Start of SOURCE DOCUMENT

Dance celebrates the music of Thomas Adès at New York City Center.
“His music moves from here to there in a way that is at heart choreographic.” Music critic and historian James M. Keller wrote those words in a program note for “Thomas Adès: Concentric Paths—Movements in Music,” the Sadler’s Wells London’s production of four dances set to Adès scores, an event in Lincoln Center’s White Light Festival. Watching and listening during Wayne McGregor’s Outlier, Karole Armitage’s Life Story, Alexander Whitley’s The Grit in the Oyster, and Crystal Pite’s Polaris is an absorbing experience—much of it due to the music. And Adès himself was present in the performance, conducting the first and last pieces and playing piano for the two middle ones.
In line with Keller’s observation, Adès has spoken of his process the way a choreographer might speak of composing a dance: “The moment I put a note down on paper, it starts to slide around the page. And the writhing that I could see when I look at a note under the microscope, you would see with any living thing.” Not only does the fascinating music heard at the Lincoln Center performances slide and writhe, it pounces, falls silent, soars into melody, crashes; elements within it wrangle, punch each other out, and bed down together.
The nine dancers in Company Wayne McGregor perform Outlier (2010) to Adès’s 2005 three-movement Violin Concerto (“Concentric Paths”). The title of the first movement, “Rings,” inspired Lucy Carter’s design on the backdrop: concentric shaded circles of red light, whose flaming center eventually becomes dark gray. For “Paths,” the circles give way to contiguous gray columns, as if a sheet of paper, folded into an accordion had been stretched out.

End of SOURCE DOCUMENT

WHAT TO WORK ON:
According to the dance review, who designed the backdrop of concentric shaded circles of red light for Outlier?

Start of GIVEN INFORMATION

[r2SCAN+rVV10] Rb2CeAcS4 (P2/m): volume = 31.1 Å³ per atom
[r2SCAN+rVV10] Zn(IO3)(OH) (Cc): volume = 13.8 Å³ per atom
[DFT-r2SCAN] Sr5Pb3 (I4/mcm): volume = 39.1 Å³ per atom
[DFT-r2SCAN] Pt8AuB5 (C2/m): volume = 13.0 Å³ per atom
[DFT-r2SCAN] ordered Ta0.5Nb0.5 (Fd-3m): volume = 18.1 Å³ per atom
[DFT-r2SCAN] MnNi4 (I4/m): volume = 11.1 Å³ per atom
[DFT-r2SCAN] Ba2Pb2Cu2TaO8Cl (P4/mmm): volume = 15.4 Å³ per atom
[DFT-r2SCAN] TiCuIn (P6_3/mmc): volume = 16.7 Å³ per atom
[DFT-r2SCAN] Mg4ZnIn3 (P4/mmm): volume = 21.4 Å³ per atom
[r2SCAN+U+rVV10] K2Cu2Cl5 (Ima2): volume = 24.5 Å³ per atom
[DFT-r2SCAN] BaIr2GaB (I4mm): volume = 20.0 Å³ per atom
[DFT-r2SCAN] Cu5Ag2 (I4/mmm): volume = 13.1 Å³ per atom
[r2SCAN+rVV10] Rb2CoCrSe4 (Fddd): volume = 28.5 Å³ per atom
[DFT-r2SCAN] Pt5GeSb (P4/mmm): volume = 16.6 Å³ per atom
[r2SCAN+U+rVV10] Ag5CuBr12 (P-1): volume = 27.4 Å³ per atom
[DFT-r2SCAN] Ti2RuS4 (C2/m): volume = 16.3 Å³ per atom
[DFT-r2SCAN] Ni12Sn3As (P4/mmm): volume = 12.2 Å³ per atom
[r2SCAN+rVV10] RbCaCl3 (I4/mcm): volume = 29.5 Å³ per atom
[DFT-r2SCAN] VRh5 (Cmmm): volume = 13.5 Å³ per atom
[DFT-r2SCAN] VB3 (Amm2): volume = 7.5 Å³ per atom
[DFT-r2SCAN] Rh2PdZn3 (Cmmm): volume = 13.5 Å³ per atom
[DFT-r2SCAN] Ti6Co2N (P2_1/c): volume = 14.1 Å³ per atom
[DFT-r2SCAN] Cs3(B12Cl12)I (R-3m): volume = 24.1 Å³ per atom
[DFT-r2SCAN] LaSc2Ir9 (R-3m): volume = 17.1 Å³ per atom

End of GIVEN INFORMATION

RESPONSE BOX:
Lucy Carter